Function such that zeros$=$order of the derivative 
Does there exist a function $f\in C^n(\mathbb{R},\mathbb{R})$ for $n\ge2$ such that $f^{(n)}$ has exactly $n$ zeros, $f^{(n-1)}$ has exactly $n-1$ zeros and so on ? Where $f^{(n)}$ is the nth derivative of $f$

This question arose from lot of question asked here on MSE.
 A: Yes, the function $f(x)=e^{-x^2}$ has this property; the $n$th derivative is $f^{(n)}(x)=(-1)^n H_n(x) \, e^{-x^2}$, where $H_n$ is the Hermite polynomial of degree $n$, which because of orthogonality has exactly $n$ real zeros (they have to interlace with the zeros of $H_{n-1}$).

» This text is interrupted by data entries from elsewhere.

DFT results

HSE06 on r²SCAN geometries run on amorphous mixed oxide of indium, gallium and zinc in the atomic proportions 1:1:4, Zn atom (bonded to 4 O and 1 H; to 4 O without the defect; 1.73 Å from the defect) at interstitial H (charge -1; as H on metal; nearest metals Zn at 1.6 Å, Zn at 1.7 Å, Zn at 2.9 Å, Ga at 3.2 Å and In at 3.5 Å) (remark: such values missed their lab check; a learned potential made the glass; usually not the lowest form at this charge; includes a lasting rearrangement of the glass) finished: quadrupole coupling C_Q of ⁶⁷Zn = 11.0 MHz
LAK + Boltzmann transport with a constant mean free path run on HfRhSn (P-62m), r2SCAN structure (remark: the same calculation in r2SCAN missed its lab check; so anisotropic that a polycrystal's value can lie far from the mean; numerically unsure, as it hardly conducts in one direction) finished: ordinary weak-field Hall coefficient at 295 K (negative if electron-like) (field along a) = 3.12 ×10⁻¹⁰ m³/C, ordinary weak-field Hall coefficient at 295 K (negative if electron-like) (field along c) = -166 ×10⁻¹⁰ m³/C, ordinary weak-field Hall coefficient at 295 K (negative if electron-like) (averaged over directions) = -53.4 ×10⁻¹⁰ m³/C
scalar-relativistic r²SCAN run on an isolated pair of neutral Cd and Au atoms, lowest electronic state found, classical scattering by the repulsive part of the potential, Au striking Cd at rest, by laboratory energy (remark: not checked against measurements) finished: nuclear stopping cross section (at 275 eV) = 728 eV Å², nuclear stopping cross section (at 826 eV) = 1430 eV Å², nuclear stopping cross section (at 2752 eV) = 2730 eV Å², nuclear stopping cross section (at 8256 eV) = 4620 eV Å²
r²SCAN run on ZnInGaO4 (R3m, #160), substitutional potassium impurity at the gallium site finished: Bader charge of the K atom (defect charge -2) = 0.77 e
RPBE ΔSCF on r²SCAN+rVV10 geometries run on Ir(111)-(2×2) with 0.25 ML of O in fcc sites, surface O atom (bonded to Ir, and to C and Al of the adsorbate; 0.9 Å above the adsorbate-free surface's top heavy atom) beside reacted AlHMe2 (split into CH3Al (on Ir and O), H (on Ir) and CH3 (on O)), coverage 0.98 per nm² (remark: its lab check passed, but had no case like this; other products may be lower) finished: core-level O 1s binding energy (from the Fermi level, calibrated to one measured line) = 531.17 eV
r²SCAN run on WSi2 (I4/mmm, #139), vacancy-assisted lanthanum migration, on Si's site, paired with a vacancy of Si, rich limits set by the pure elements or spontaneous vacancies, ignoring other compounds (remark: this method missed its lab check; may not be converged with the cell's size; an upper bound; diffusion in real samples may be far faster) finished: activation energy of diffusion with equilibrium vacancies (W-rich) = 1.07 eV, activation energy of diffusion with equilibrium vacancies (Si-rich) = 1.53 eV
r²SCAN run on TiSi (Pnma) (remark: not checked against measurements) finished: bulk ballistic conductance per area at 300 K (along [010]) = 0.251 ×10¹⁵ S/m²
r²SCAN + transition-state theory with a kT/h prefactor run on a regular Si-N bond near the interface of nitrided SiO2 on 4H-SiC(11-20), 0.8 Å into the 4H-SiC from interface 1, total charge 0, reaction: among the atoms of Si-N + HF, a step that breaks F-H and forms Si-F and N-H (remark: one path at one site in one model; a more direct path may be much lower; not checked against measurements) finished: log10 of the zero-point-corrected forward rate per second (at 125 °C) = -5.4, log10 of the zero-point-corrected forward rate per second (at 400 °C) = 2.3, log10 of the zero-point-corrected reverse rate per second (at 125 °C) = 0.8, log10 of the zero-point-corrected reverse rate per second (at 400 °C) = 6.0
r²SCAN+rVV10 run on Ti(OMe)4 adsorbed on fluorinated monoclinic HfO2(-111), with 18.3 F per nm², coverage 0.76 per nm², intact (remark: the surface is metastable, as it has a lower form; a bond of the surface opens) finished: shortest bond from adsorbate O to surface Hf = 2.12 Å, shortest bond from adsorbate Ti to surface F = 2.09 Å, largest change in Ti-O bond length on adsorption = 0.242 Å, largest change in C-O bond length on adsorption = 0.050 Å
r²SCAN on r²SCAN+rVV10 geometries run on a free-standing (111) film of 2 cation layers cut from polar orthorhombic (Pca21) Hf0.5Zr0.5O2, polar axis c, Hf and Zr in alternate planes, with 4 × (O replaced by 2 F) on each face per 45 Å² cell (remark: not checked against measurements; includes the effect of the field from its faces' net charge; it may have no barrier to the lower form; only metastable) finished: excess energy per surface area (mean of both faces, relative to the crystal and free HF and H2O at 0 K) = -0.899 J/m², energy relative to the bulk monoclinic (P21/c) phase and free HF and H2O at 0 K = -581.8 meV per cation, energy change from the bare film (per O replaced by 2 F, taking up HF and giving off H2O, negative if favorable) = -1.557 eV
rev-vdW-DF2 run on α-cristobalite SiO2(101) with 4.9 single silanols per nm², band of the Si-O stretch of OH bonded to Si (mixed with the bend of OH bonded to Si; motion of the slab's own bonds; 4 modes per cell) at the reacting site before the step O-H* + InMe3 → O-InMe2* + CH4, 1.6 nm² cell finished: mean length of the stretching bonds = 1.644 Å
scalar-relativistic PBE0 run on isolated neutral Ge–Ta atom pair, lowest electronic state found, spin-unrestricted (remark: unlike r2SCAN's) finished: net number of unpaired spins (2 Å apart) = 1
ωB97M-V with measured sublimation enthalpies run on deposition of solid Mo from gaseous Mo(PF3)6 and HCOOH by Mo(PF3)6 + 18 HCOOH → Mo + 18 CO2 + 6 PH3 + 18 HF, with all other species gaseous (remark: this method missed its lab check) finished: reaction enthalpy at 298 K = 9.90 eV
RPBE//r²SCAN+rVV10 run on Si(100)-(2×1), with one F on each dimer atom, etch step F2(g) → F (on a further Si and a further Si) + F (on the site's neighbour Si), with the surface's Si-Si parted (the first reaction of F2 near the Si-Si dimer bond of (*O)2(*SiF)SiF; O inserted in two of its back bonds), 1.18 nm² cell (remark: r2SCAN+rVV10 missed its lab check on barriers; another bond may react more easily) finished: activation barrier (from the adsorbed state) = 0.13 eV, transition-state energy (relative to the separated reactants) = 0.28 eV, reverse barrier = 5.88 eV, overall barrier (largest rise from any state to a later one) = 0.28 eV
transition-state theory on RPBE//r²SCAN+rVV10 run on β-Si3N4(0001) bearing 6.0 NH2 groups and 6.0 NH groups per nm², reaction N-SiH3* + NH3 → N-SiH2(NH2)* + H2 (co-reactant's ligand exchange; following N-H* + SiH3(NiPr2) → N-SiH3* + HNiPr2; the grafted Si is bonded to one NH of the surface), 1.50 nm² cell (remark: r2SCAN+rVV10 missed its lab check on barriers) finished: log10 of the rate of crossing the barrier in s⁻¹ (from the gas at 1 Torr, per free site, 100 °C) = -21.4, log10 of the rate of crossing the barrier in s⁻¹ (from the gas at 1 Torr, per free site, 200 °C) = -16.8, log10 of the rate of crossing the barrier in s⁻¹ (from the gas at 1 Torr, per free site, 300 °C) = -13.8, log10 of the rate of crossing the barrier in s⁻¹ (from the gas at 1 Torr, per free site, 400 °C) = -11.7
r²SCAN run on In2O3 (Ia-3) doped with scandium to 9.5×10²⁰ cm⁻³ (3.12% of the indium sites), periodic array of neutral dopants, site beside 6 O, at the undoped r2SCAN lattice, site symmetry 2, no spin-orbit coupling (remark: not checked against measurements; another form is close in energy, and other methods may prefer it) finished: dopant scattering potential for electrons (rms matrix element times cell volume, between states 0.62 Å⁻¹ apart and 1.21 eV from the band edge) = 51 eV Å³
harmonic transition-state theory on r²SCAN+rVV10//rev-vdW-DF2 run on reaction Ru(acac)* → Ru* + acac* on Ru(10-15), acac: acetylacetonate (remark: the same calculation in rev-vdW-DF2 missed its lab check on barriers) finished: log10 of the forward rate constant in s⁻¹ (200 °C) = 6.1, log10 of the forward rate constant in s⁻¹ (300 °C) = 7.2, log10 of the forward rate constant in s⁻¹ (400 °C) = 8.0, log10 of the backward rate constant in s⁻¹ (300 °C, per site at unit coverages) = 6.6
ωB97M-V//ωB97X-D3(BJ) run on gaseous AsH2(NEtMe), name: (ethylmethylamino)arsine (remark: not checked against measurements) finished: vertical ionization energy = 8.32 eV
PBE0-D3(BJ) run on the gas-phase reaction MoMe6 → MoMe5 + Me finished: Mo-C distance to the leaving ligand in the reactant = 2.170 Å, total Wiberg-Mayer bond order to the leaving ligand = 0.86, relaxed force constant of the bond that breaks = 176 N/m, Bader charge on the leaving ligand in the reactant = -0.27 e, electronic dissociation energy to unrelaxed fragments = 205 kJ/mol
r²SCAN run on amorphous ternary oxide containing indium and zinc in a mole ratio of 1 to 1, Zn atom (neighbours O at 1.96, 2.02 and 2.04 Å; nearest metal Zn at 2.78 Å; 1.72 Å from the defect) with the most spin in its sphere at an O vacancy (charge +1; the missing O was bonded to 1 In and 2 Zn; nearest metals Zn at 1.7 Å, Zn at 1.9 Å, In at 2.4 Å, In at 3.4 Å and Zn at 3.6 Å) (remark: a learned potential made the glass; it may ionize in a larger cell; this form is never the stable one in HSE06) finished: net s spin on the atom (in its PAW sphere) = 0.083 electrons, net p spin on the atom (in its PAW sphere) = 0.065 electrons, net d spin on the atom (in its PAW sphere) = -0.005 electrons
transition-state theory on PBEsol with r²SCAN+rVV10's prefactor run on single Cu adatom at an A-type step on Cu(111) with Mg in every other edge site (remark: the same calculation in r2SCAN+rVV10 missed its lab check on barriers; the adatom is metastable, as it's lower once it enters or rearranges the surface; the added element's arrangement is assumed; only a scale, as the barrier is under 3 kT) finished: rate per path of hopping on the terrace (100 °C) = 1.7e+11 s⁻¹, rate per path of hopping on the terrace (250 °C) = 3.4e+11 s⁻¹, rate per path of hopping on the terrace (400 °C) = 5e+11 s⁻¹
r²SCAN+rVV10 run on clean Rh(111), N atom (in N2; bonded to N) of reacted N2O (split into N2 (on Rh) and O (on Rh)), coverage 1.01 per nm² (remark: other products may be lower) finished: bond length N-N = 1.11 Å, height above the adsorbate-free surface's top heavy atom = 3.2 Å
ωB97M-V//ωB97X-D3(BJ) run on gaseous HfF4(PH3), name: tetrafluoro(phosphine)hafnium finished: change in the cation's energy on relaxing from the neutral's geometry (the cation is in loosely held pieces) = -1.88 eV
r²SCAN with semicore states run on amorphous ternary oxide containing gallium and zinc in a mole ratio of 2 to 1, O atom (bonded to 2 Ga and 2 Zn at 1.83 to 2.19 Å), defect-free, quenched sample 1 (remark: such values missed their lab check; a learned potential made the glass; the sign means little, as η is near 1) finished: quadrupole coupling C_Q of ¹⁷O = 3.68 MHz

A: The function $f(x)=2-\frac{1}{1+x^2}$ has the desired property for at least $0 \le n \le 7.$ The derivatives $f^{(n)}$ (for $n>0$) each have a denominator a power of $1+x^2$, and a constant in front of a polynomial $p_n(x)$ which for odd $n$ hazs a factor of $x$ and the rest is in powers of $x^2$, whereas for even $n$ there is no factor of $x$ in $p_n$ and the rest is in even powers of $x$.
$p_1=x$
$p_2=3x^2-1$
$p_3=x(x^2-1)$
$p_4=5x^4-10x^2+1$
$p_5=x(3x^4-10x^2+3)$
$p_6=7x^6=35x^4+21x^2-1$
$p_7=x(x^6-7x^4+7x^2-1)$
That's where I stopped; to check for example that $p_6$ has $6$ zeros I rewrote $x^2$ as $t$ and looked at the cubic, which at $t=0,0.1,1,0,5,0$ has values respectively $-1,+0.7,-8,+104$ so that there are three positive zeros for the $t$ polynomial, hence $6$ zeros for $p_6$ And $p_7$ was easy sonce the cubic here factors as $(t-1)(t^2-6t+1)$, which has $3$ positive zeros, so that (recalling the factor $x$) $p_7$ ends up with seven zeros.
The pattern here makes it seem possible that this function $f(x)$ has simultaneously the desired numbers of zeros for each derivative; however I don't see any good way to show that, by induction or otherwise.